Mosley cowrote and produced the film with her Brass Teapot partner, Tim Macy, whose father lives in West Plains, Missouri, where Lost Child — originally titled Tatterdemalion — was shot, primarily with nonprofessional actors on an extremely low budget of $15,000. The film is beautifully photographed by Darin Moran, turning the forest into a character unto itself. Rambin, who played Glimmer in The Hunger Games and Athena Bezzerides on True Detective, gets deep into her role as Fern, who is desperately searching for some kind of family to hold on to, her eyes in almost constant motion. Arkansas native Edwards is exceptional as Cecil, reminiscent of Lucas Black in American Gothic, keeping viewers on edge as he harbors dark secrets. Named Best Narrative Feature at the 2018 Kansas City Film Festival, Lost Child — the title could describe several figures in the movie — evokes such works as Robert Mulligan’s The Other, Mervyn LeRoy’s The Bad Seed, Jodie Foster’s Nell, and François Truffaut’s The Wild Child while feeling wholly original.

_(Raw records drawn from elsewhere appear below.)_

Calculated properties

| Compound | Space group | System | Theory | Remark | Result |
|---|---|---|---|---|---|
| hydrolytic cleavage of the Si–N bond in water, aided by H3PO4, at a SiH-NH vertex of the otherwise H-capped Si4(NH)6 cage used to model silicon nitride | - | 3 extra explicit H2O, [etchant] = 1 M, associative pathway | ωB97M-V/SMD//B3LYP-D4 | this method missed its lab check; rough, as its top isn't a saddle; ωB97M-V's Si-N barriers are far below those from measured etch rates | gas-phase electronic term ΔE‡_gas of the Gibbs energy of activation at 25 °C 18.7 kJ mol⁻¹; continuum solvation component of the Gibbs free energy barrier at 25 °C -2.5 kJ mol⁻¹; zero-point vibrational energy (ZPVE) contribution to the Gibbs energy of activation at 25 °C -1.2 kJ mol⁻¹; thermal enthalpy term ΔH‡_therm of the Gibbs energy of activation at 25 °C -0.6 kJ mol⁻¹; −TΔ‡S (25 °C) 1.6 kJ mol⁻¹ |
| amorphous WO3 slab with a surface OH density of 4.1 per nm², modeling the native oxide on tungsten | - | reaction pyridine → C5H5N(H)* (in which the surface's O-H bond parts, with what it took from the surface in brackets), surface cell area 1.46 nm², p = 10 Pa | transition-state theory on rev-vdW-DF2//r2SCAN+rVV10 | this method missed its lab check on sticking probabilities; no saddle was found; one patch of a glass that a learned potential made | log10(forward TOF / s⁻¹) at 250 °C, without the back reaction 4.4 |
| cubic boron arsenide | F-43m, No. 216 | substitutional W impurity at the B site, net charge -1, off-centre W in the optimised geometry, akin to an interstitial with an adjacent vacancy, scattering by mobile carriers omitted | PBEsol (partly with r2SCAN force constants) + T-matrix and Boltzmann transport | the same calculation in r2SCAN missed its lab check on dopants that give free carriers; rough, as its electronic state depends on the k-points; sensitive to a small gap between the defect's levels | number density of defects degrading the 300 K lattice thermal conductivity by 10% 2.1e+17 cm⁻³; number density of defects degrading the 300 K lattice thermal conductivity by 50% 2e+18 cm⁻³ |
| an extra Sn atom in amorphous W2C | - | relaxed from the largest voids, mean over sites | DFT (r2SCAN) | a learned potential made the glass | Bader charge of Sn at its equilibrium site 0.22 e; Bader volume of Sn at its equilibrium site 16.9 Å^3; atomic magnetic moment of Sn at a local energy minimum 0.0 μ_B; nearest-neighbor distance of Sn in the relaxed structure 2.46 angstrom |
| 2H-aluminum nitride | - | substitutional Ba impurity at the Al site, [defect] = 1×10²⁰ cm⁻³, q = -1, ignoring scattering from mobile carriers | PBEsol (partly with r2SCAN force constants) + T-matrix and Boltzmann transport | the same calculation in r2SCAN missed its lab check on dopants that give free carriers; the defect's scattering is probably a little low; from a small supercell, whose images affect the defect strongly | 300 K lattice thermal conductivity k_⊥c 89.6 W/m-K; phonon thermal conductivity parallel to the c-axis at T = 300 K 95.8 W/m-K |
| bare NiAl(110) | - | C atom (in C6H18N3Si; bonded to 3 H and N; one of 6 alike) of reacted SiH(NMe2)3 (split into C6H18N3Si (on Al and Ni) and H (on Ni)), coverage 1.08 per nm² | r2SCAN ΔSCF on r2SCAN+rVV10 geometries | not checked against measurements; other products may be lower | initial-state part of the C 1s shift (relative to C bonded to 3 H and N in gaseous SiH(NMe2)3, after adding the adsorbate-free surface's work function) 1.67 eV |
| gas-phase dissociative ionization e⁻ + Sc(SiMe3)Cl2 → Sc(SiMe3)Cl⁺ (rearranged) + Cl + 2 e⁻ | - | - | r2SCAN-D4//ωB97X-D3(BJ) | not checked against measurements | thermochemical threshold at 0 K 10.98 eV |
| CoSi2 (cobalt disilicide) | Fm-3m, No. 225 | substitutional Mo impurity at the Si site | DFT (r2SCAN) | not checked against measurements | defect formation energy of dissolved Mo, chemical potentials fixed by bulk Mo and bulk Si 0.71 eV |
| isolated Pd⁰–Pt⁰ atom pair | - | lowest-lying state found, measured from the free-atom dissociation limit | scalar-relativistic LDA | not checked against measurements | pair interaction energy at an interatomic distance of 0.9 Å 427.5 eV; pair interaction energy at an interatomic distance of 1 Å 260.6 eV |
| gas-phase reaction ZnMePh → ZnMe + Ph | - | - | CCSD(T)//PBE0-D3(BJ) | not checked against measurements | ΔH_diss(298 K) of the bond 361.6 kJ mol⁻¹ |
| dissociative electron attachment to gas-phase AlH3(NH3) giving AlH2(NH3)⁻ (a weakly bound complex of fragments) + H | - | - | ωB97M-V//ωB97X-D3(BJ) | not checked against measurements | thermochemical threshold at 0 K 3.40 eV |
| atomic C adlayer on Ni(111) | - | 0.85 nm² of surface per periodic cell | rev-vdW-DF2 | not checked against measurements; the surface itself rearranges | mean formation energy per adsorbate at 9.4 per nm², against CH4(g) and H2(g) 1.58 eV |
| amorphous InGaZnO4 with a low mass density of 4.75 g cm⁻³ | - | O atom (bonded to 1 In, 1 Ga and 1 Zn at 1.83 to 2.09 Å), defect-free quenched configuration #2 | LAK on r2SCAN geometries | such values missed their lab check; a learned potential made the glass | ¹⁷O quadrupolar coupling constant C_Q 4.55 MHz |
| reaction Ti(CH3)Cl3(g) + 21/4 SiH3Cl(g) → TiSi2(s) + SiCl3CH3(g) + 3/4 SiHCl3(g) + 3/2 SiCl2(g) + 15/2 H2(g) | - | - | optB88-vdW//rev-vdW-DF2 | this method missed its lab check, putting depositions too far uphill | ΔE_el for the reaction 0.90 eV; reaction Gibbs energy at 200 °C with all gaseous species at partial pressures of 1 bar -1.43 eV; reaction Gibbs energy at 300 °C with all gaseous species at partial pressures of 1 bar -1.86 eV; reaction Gibbs energy at 400 °C with all gaseous species at partial pressures of 1 bar -2.31 eV |
| MgO (magnesia) | Fm-3m, No. 225 | substitutional C impurity at the O site, net charge +4, off-centre C in the optimised geometry, akin to an interstitial with an adjacent vacancy, scattering by mobile carriers omitted | PBEsol (partly with r2SCAN force constants) + T-matrix and Boltzmann transport | the same calculation in r2SCAN missed its lab check on dopants that give free carriers; the defect's scattering is probably a little low | k_L (300 K, defect conc. 1e17 cm⁻³) 54.2 W/m-K; phononic thermal conductivity at 300 K with 1 × 10¹⁸ defects per cubic centimeter 53.7 W/m-K; κ_L at 300 K with 1 × 10¹⁹ defects/cm³ 49.7 W/m-K; lattice thermal conductivity (LTC) with 1 × 10^20 defects/cm^3 at T = 300 K 31.8 W/m-K; κ_ph (T = 300 K, n_def = 1 × 10²¹ cm⁻³) 12.3 W/m-K |
| amorphous 1:1:4 indium-gallium-zinc oxide | - | Ga atom (neighbours O at 1.85, 1.85 and 1.87 Å; nearest metal Zn at 3.07 Å; 1.76 Å from the defect) with the most spin in its sphere at an O vacancy (charge +1; the missing O was bonded to 1 Ga and 2 Zn; nearest metals Ga at 1.8 Å, Zn at 2.0 Å, Zn at 2.3 Å, Zn at 3.1 Å and Zn at 3.1 Å) | LAK on r2SCAN geometries | a learned potential made the glass; this form is never the stable one in HSE06 | N_s↑ − N_s↓ in the atom's PAW sphere 0.106 electrons; p-electron spin moment of the atom within its PAW sphere 0.106 electrons; net spin of d character in the atom's projector augmented-wave sphere 0.004 electrons |
| oxygen vacancy in 2:1:1 amorphous In-Ga-Zn oxide (In:Ga:Zn cation ratio) | - | mean over sites, E_F = E_c, versus ½O2 | HISS | a learned potential made the glass; not checked against measurements | E_f (q = +2) 4.02 eV |
| AlCl3 adsorbed on β-Si3N4(0001) with 6.0 Cl and 6.0 NH per nm² | - | coverage 0.67 per nm², intact | r2SCAN+rVV10 | - | energy cost of deforming the surface to its adsorbed geometry 0.09 eV; deformation energy of the adsorbate 0.16 eV; adsorbate-slab interaction energy, excluding deformation energies -0.74 eV; change in nonlocal dispersion energy on adsorption -0.26 eV; change in zero-point energy upon adsorption 0.02 eV; highest harmonic wavenumber of the adsorbate 590 cm^-1 |
| gaseous NbF3Cl2 | - | name: dichlorotrifluoroniobium | binary-encounter-Bethe (BEB) theory on Hartree-Fock orbitals with an ωB97M-V threshold | not checked against measurements; Hartree-Fock's electronic state may differ from DFT's | k_ion (Maxwellian electrons, k_BT = 2 eV) 7.2e-17 m³/s; k_ion (Maxwellian electrons, k_BT = 3 eV) 9.3e-16 m³/s; k_ion (Maxwellian electrons, k_BT = 5 eV) 8.7e-15 m³/s; k_ion (Maxwellian electrons, k_BT = 10 eV) 5.9e-14 m³/s |
| first intermediate in the aqueous cleavage of the Si-N bond of Si(NH2)3-NHSiH3 (a cluster model of silicon nitride) by OH⁻ with N(CH3)4⁺ | - | 3 further explicit waters, etchant at 1 mol/L, its parts already together, associative path; at this point: adduct | ωB97M-V/SMD//B3LYP-D4 | - | Wiberg bond index of the Si–N bond to the leaving group 0.70; IAO net charge q(Si) of the central atom 1.70 e; intrinsic atomic orbital (IAO) charge of the departing nitrogen -1.17 e; Wiberg bond index of the newly formed Si–O bond 0.50 |
| TaN | P-6m2 | free-standing 0.75 nm diameter [2-1-10] nanowire, 12 atoms per repeat, as Ta6N6 | DFT (r2SCAN) | magnetic here, unlike the bulk, perhaps spuriously; functionals differ widely on its moments | max. site magnetic moment 0.79 μ_B; lowest signed atom-resolved magnetic moment (positive along the largest moment) -0.08 μ_B; summed site magnetic moments Σm_i per 12-atom cell 1.00 μ_B |
| TiN (100), bare | - | reaction [C4H9S]* + Mo(C6H6)2 → [C4H9S]Mo(C6H6)* + C6H6 at a full inhibitor layer of butanethiol (bound by BuSH → C4H9S* + ½ H2; 5.6 per nm²), cell footprint 1.78 nm² | r2SCAN+rVV10 | not checked against measurements; a structure isn't fully relaxed; from a constrained structure, not a true saddle; its electronic state is in doubt; the reference layer relaxed to a lower form | E_TS relative to the separated reactants 5.25 eV |
| quartz (silicon dioxide) | P3221, No. 154 | substitutional Pd impurity at the Si site, spin-polarized, total moment 1 μB at charge state -1 and 0 μB at charge state -2, not the lowest-energy structure but a metastable one at charge state -1 | DFT (r2SCAN) | a lower state was found; such barriers missed their lab check, and real ones can be far lower | height of the crossing point above the initial-state minimum in the configuration coordinate diagram, electron capture at q = -1 0.42 eV; non-radiative electron-capture barrier by Marcus theory, starting from charge state -1 0.32 eV; Marcus barrier for hole capture in charge state -2 2.19 eV |
| interstitial H near the interface of Al2O3 on 4H-SiC(0001) | - | 2.5 Å into the 4H-SiC from interface 1, the Si face, (0001), of 4H-SiC against Al2O3, bonded to 1 C + 1 Si at charge +1, bonded to 3 Si at charge -1 | TASK | one site in one model; a metastable level in HSE06; its depth differs with its charge; the same calculation in HSE06 missed its lab check | E(+1/0) − E_V in terms of the 4H-SiC valence band edge 2.61 eV |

Mosley maintains a creepy, tense atmosphere every step of the way, investigating ideas of family and responsibility, enhanced by David Baron and Chris Maxwell’s subtle, revealing score and southern country-folk songs by Arkansas native Ashley McBryde. (The final song over the closing credits is sung by Rambin.) A twist on a familiar trope, Lost Child is fresh and contemporary while solidly connecting to our ancient human fears of the forest — and weird children.